Tell people their gas taxes are going up and they will riot, literally. Tell people that 62 individuals hold the same amount of wealth as the 3.7 billion people who make up the poorest half of the world’s population and we don’t blink an eye. Okay, maybe we do a hard blink but we certainly don’t riot. Or perhaps gas tax riots are actually severe wealth inequality riots in disguise?
France has been embroiled in mass and violent protests to proposed diesel and gas tax increases that have forced France’s government to suspend its plans to increase taxes and to also immediately freeze prices on electricity and home heating fuel.

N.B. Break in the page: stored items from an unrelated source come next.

formula, symmetry, case, method, result, experiment
α-silver gallium oxide, "R-3m, rhombohedral", -, DFT (r2SCAN), mass per unit volume 7.27 g/cc; decomposition energy ΔEd (compound minus competing phases) -63 meV/atom; cohesive energy (E_coh) 4.27 eV per atom, -
orthorhombic Mg2PdO4 (magnesium palladium oxide), "Cmmm, orthorhombic", -, DFT (r2SCAN), mass per unit volume 4.82 g/cc; decomposition energy ΔEd (compound minus competing phases) -16 meV/atom; cohesive energy (E_coh) 4.65 eV per atom, -
hexagonal Mg3Ti2BeB12 (magnesium titanium beryllium boride), "P6mm, hexagonal", -, DFT (r2SCAN), mass per unit volume 3.22 g/cc; cohesive energy (E_coh) 5.56 eV per atom; electronic DOS g(EF) 0.177 per eV per atom, -
tetragonal BeInAlS4 (beryllium indium aluminum sulfide), "I-4, tetragonal", -, DFT (r2SCAN), mass per unit volume 3.16 g/cc; decomposition energy ΔEd (compound minus competing phases) 9 meV/atom; cohesive energy (E_coh) 4.15 eV per atom, -
cubic Cs3RbSiTe4, "P-43n, cubic", nonmagnetic calculation, r²SCAN+rVV10, mass per unit volume 4.07 g/cc; cohesive energy (E_coh) 3.03 eV per atom, -
orthorhombic CsGaSb4 (cesium gallium antimonide), "Pnma, orthorhombic", -, DFT (r2SCAN), mass per unit volume 5.25 g/cc; decomposition energy ΔEd (compound minus competing phases) -41 meV/atom; cohesive energy (E_coh) 2.63 eV per atom, -
Bi6RuO12, P-1, -, DFT (r2SCAN), mass per unit volume 9.02 g/cc; decomposition energy ΔEd (compound minus competing phases) 25 meV/atom; cohesive energy (E_coh) 4.06 eV per atom; electronic DOS g(EF) 0.17 per eV per atom, -
cubic Li-Al compound Li3Al, "Pm-3m, cubic", -, DFT (r2SCAN), mass per unit volume 1.15 g/cc; decomposition energy ΔEd (compound minus competing phases) 101 meV/atom; cohesive energy (E_coh) 2.11 eV per atom; electronic DOS g(EF) 0.42 per eV per atom, -
orthorhombic YMg3Si4 (yttrium magnesium silicide), "Amm2, orthorhombic", -, DFT (r2SCAN), mass per unit volume 2.87 g/cc; decomposition energy ΔEd (compound minus competing phases) 190 meV/atom; cohesive energy (E_coh) 3.66 eV per atom; electronic DOS g(EF) 0.39 per eV per atom, -
rhombohedral CuRhO2 (copper rhodium oxide), "R-3m, rhombohedral", -, r²SCAN+U, mass per unit volume 7.97 g/cc; decomposition energy ΔEd (compound minus competing phases) 230 meV/atom, -
monoclinic Ni2VO4F, "C2/c, monoclinic", -, r²SCAN+U, mass per unit volume 4.46 g/cc; decomposition energy ΔEd (compound minus competing phases) 76 meV/atom, -
gamma′-gallium selenide, -, -, r²SCAN+rVV10, mass per unit volume 5.02 g/cc; decomposition energy ΔEd (compound minus competing phases) -86 meV/atom; cohesive energy (E_coh) 3.54 eV per atom, GaSe (phase not stated): density 5.03 g/cm³ (298 K)
MoPt2-type WPt2, -, -, DFT (r2SCAN), mass per unit volume 20.95 g/cc; decomposition energy ΔEd (compound minus competing phases) -75 meV/atom; cohesive energy (E_coh) 6.79 eV per atom; electronic DOS g(EF) 0.55 per eV per atom, -
orthorhombic Ca5Al2P6 (calcium aluminum phosphide), "Pbam, orthorhombic", -, DFT (r2SCAN), mass per unit volume 2.56 g/cc; decomposition energy ΔEd (compound minus competing phases) 12 meV/atom; cohesive energy (E_coh) 4.13 eV per atom, -
orthorhombic Mg-Ga-Al compound MgGaAl4, "Cmcm, orthorhombic", -, optB86b-vdW, mass per unit volume 3.19 g/cc; decomposition energy ΔEd (compound minus competing phases) 77 meV/atom; electronic DOS g(EF) 0.38 per eV per atom, -
NaInAs2, P-421m, -, r²SCAN+rVV10, mass per unit volume 4.65 g/cc; decomposition energy ΔEd (compound minus competing phases) 93 meV/atom; cohesive energy (E_coh) 2.82 eV per atom, -
cubic In8AsO8, "Fm-3m, cubic", -, DFT (PBEsol), mass per unit volume 6.39 g/cc; decomposition energy ΔEd (compound minus competing phases) 181 meV/atom; electronic DOS g(EF) 0.38 per eV per atom, -
InAlF4, Cc, -, DFT (r2SCAN), mass per unit volume 4.42 g/cc; decomposition energy ΔEd (compound minus competing phases) 15 meV/atom; cohesive energy (E_coh) 4.76 eV per atom, -
KSe3, C2, -, r²SCAN+rVV10, mass per unit volume 3.77 g/cc; decomposition energy ΔEd (compound minus competing phases) 67 meV/atom; cohesive energy (E_coh) 2.80 eV per atom, -
trigonal Sr6Y2ZrN6 (strontium yttrium zirconium nitride), "P-31m, trigonal", -, DFT (r2SCAN), mass per unit volume 4.56 g/cc; decomposition energy ΔEd (compound minus competing phases) 72 meV/atom; cohesive energy (E_coh) 4.70 eV per atom; electronic DOS g(EF) 0.26 per eV per atom, -
tetragonal Ca5Bi2O5 (calcium bismuth oxide), "P4/mmm, tetragonal", -, rev-vdW-DF2, mass per unit volume 5.51 g/cc; decomposition energy ΔEd (compound minus competing phases) 89 meV/atom; electronic DOS g(EF) 0.11 per eV per atom, -
monoclinic Bi(IO3)(SeO4), "P21/c, monoclinic", -, r²SCAN+rVV10, mass per unit volume 6.48 g/cc; decomposition energy ΔEd (compound minus competing phases) -17 meV/atom; cohesive energy (E_coh) 3.47 eV per atom, -
BaPt2B2, I4/mmm, -, DFT (LDA), mass per unit volume 10.85 g/cc; decomposition energy ΔEd (compound minus competing phases) 258 meV/atom; electronic DOS g(EF) 0.27 per eV per atom, -
hexagonal Fe3AlTe2 (iron aluminum telluride), "P63/mmc, hexagonal", -, DFT (r2SCAN), mass per unit volume 6.02 g/cc; decomposition energy ΔEd (compound minus competing phases) 143 meV/atom; cohesive energy (E_coh) 3.80 eV per atom; electronic DOS g(EF) 0.65 per eV per atom, -
AgHg2AlTe4, I-42m, -, r²SCAN+rVV10, mass per unit volume 6.70 g/cc; decomposition energy ΔEd (compound minus competing phases) 2 meV/atom; cohesive energy (E_coh) 2.58 eV per atom, -
rhombohedral MgGe4Te5, "R-3m, rhombohedral", -, r²SCAN+rVV10, mass per unit volume 6.02 g/cc; decomposition energy ΔEd (compound minus competing phases) 62 meV/atom; cohesive energy (E_coh) 3.26 eV per atom, -
tetragonal copper(I) perrhenate (CuReO4), "I-4, tetragonal", -, r²SCAN+U, mass per unit volume 3.85 g/cc; decomposition energy ΔEd (compound minus competing phases) 34 meV/atom, CuReO4 (phase not stated): density 5.7 g/cm³
Rh2Ir, R-3m, -, DFT (PBEsol), mass per unit volume 16.06 g/cc; electronic DOS g(EF) 1.23 per eV per atom, -
rhombohedral LiBa3CeMgCd4As7, "R3m, rhombohedral", -, DFT (r2SCAN), mass per unit volume 5.61 g/cc; decomposition energy ΔEd (compound minus competing phases) 24 meV/atom; cohesive energy (E_coh) 3.20 eV per atom, -
orthorhombic actinium oxide (Ac2O3), "Cmcm, orthorhombic", -, DFT (r2SCAN), mass per unit volume 9.06 g/cc; decomposition energy ΔEd (compound minus competing phases) 9 meV/atom; cohesive energy (E_coh) 6.70 eV per atom, "Ac2O3 (hexagonal La2O3 type, P-3m1): density 9.19 g/cm³ (X-ray diffraction)"
tetragonal V-W-Zn compound V6W3Zn, "P4/mmm, tetragonal", -, DFT (r2SCAN), mass per unit volume 10.83 g/cc; decomposition energy ΔEd (compound minus competing phases) 33 meV/atom; cohesive energy (E_coh) 5.38 eV per atom; electronic DOS g(EF) 0.82 per eV per atom, -
orthorhombic Zr4AlN2 (zirconium aluminum nitride), "Cmcm, orthorhombic", -, DFT (r2SCAN), mass per unit volume 6.29 g/cc; decomposition energy ΔEd (compound minus competing phases) 53 meV/atom; cohesive energy (E_coh) 6.42 eV per atom; electronic DOS g(EF) 0.37 per eV per atom, -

The proposed taxes, meant to curb climate change by weaning motorists off petroleum products and to generate funding for renewable energy projects, were received negatively by several sectors of the French population. Their message carried out by the “gilets jaunes” (yellow vest) movement resulted in violent protests in Paris and caused four deaths.
A number of U.S. publications chimed in on the French protests claiming they show a Global Carbon Tax Revolt, claiming that people from Washington to Ontario to France are saying no to taxing carbon. But what they conveniently portray as a revolt on carbon taxes (which happens to match their ideological opposition to climate action) I see as a sign of frustration and impotence over massive wealth inequality.
Let me explain.
In the U.S. and France the cost of living continues to increase while wages and earnings stagnate for most. At the same time the top earners seem to accumulate all the wealth.
Wealth inequality has widened all over the world, leaving many people struggling who previously enjoyed more secure prosperity. In the U.S. and France the cost of living continues to increase while wages and earnings stagnate for most. At the same time the top earners seem to accumulate all the wealth: in 2017 Oxfam reported that the top one percent secured 82 percent of all wealth while the bottom 3.7 billion who make up the poorest of the world saw no increase in their wealth. Favorable tax policies for the rich in the U.S. and France’s recently approved budget show signs of exacerbating wealth inequality in those countries, leaving people with scarce resources contributing greater amounts of their income to basic necessities like housing, food, health care, education, and transportation. And when government needs to step in to rescue someone from economic collapse, it seems to only bail out corporations like banks, automakers, and utilities. Regular citizens do not seem to enjoy the same level of concern from decision makers about our economic well being.
But why do people riot over gas taxes and not massive wealth inequality? Because we feel the economic pain from a gas tax increase more intensely and immediately than structural systems that help a very small set of people to accumulate wealth. All people can understand a gas tax increase. Very few people can explain the income ramifications from the 2017 tax reform approved in the U.S., the largest tax reform of last 31 years.
California has not been able to address our own income inequality challenges, and while our residents continue to support ambitious government action to fight climate change we have to be very intentional about implementing strategies that fight poverty and pollution at the same time.
In my opinion, the French gas tax riots stem from the same place as growing resentment towards immigrants globally, increased scrutiny over social welfare and entitlements, and growing right wing populist movements: scarcity. People wouldn’t riot over a gas tax if they could afford it. Instead, people in France are rioting and some media outlets in the U.S. blame it on the French elite supposedly pushing their climate agenda on the people. They are wrong.
My proof is California. In the world’s fifth largest economy, residents of California have made it abundantly clear that we want our state government to act on climate. We’ve been pricing carbon since 2013, collecting over $8 billion from polluters to invest in our state to fight climate change. In our most recent election we also soundly defeated an effort to repeal a gas tax approved by the California legislature in 2017, which has invested almost $10 billion to improve the state transportation infrastructure. And there is no sign of our residents slowing down our ambition and urgency to combat climate change, having recently approved an effort to generate 100% renewable energy by 2045.
And while all these actions are good news for climate policy and California, there are warning signs from France’s gas tax riots. California has not been able to address our own income inequality challenges, and while our residents continue to support ambitious government action to fight climate change we have to be very intentional about implementing strategies that fight poverty and pollution at the same time. In fact, we are not pricing carbon nearly high enough to ramp down our use of fossil fuels; so if we want California residents to continue to support our fight against climate change we must address income inequality. We must do this not so people can afford to pay higher taxes on fossil fuels but so that people can afford to live, work, play, learn, and prosper in a world that is healthy, resilient, equitable and thriving. Meaning a world free of fossil fuels.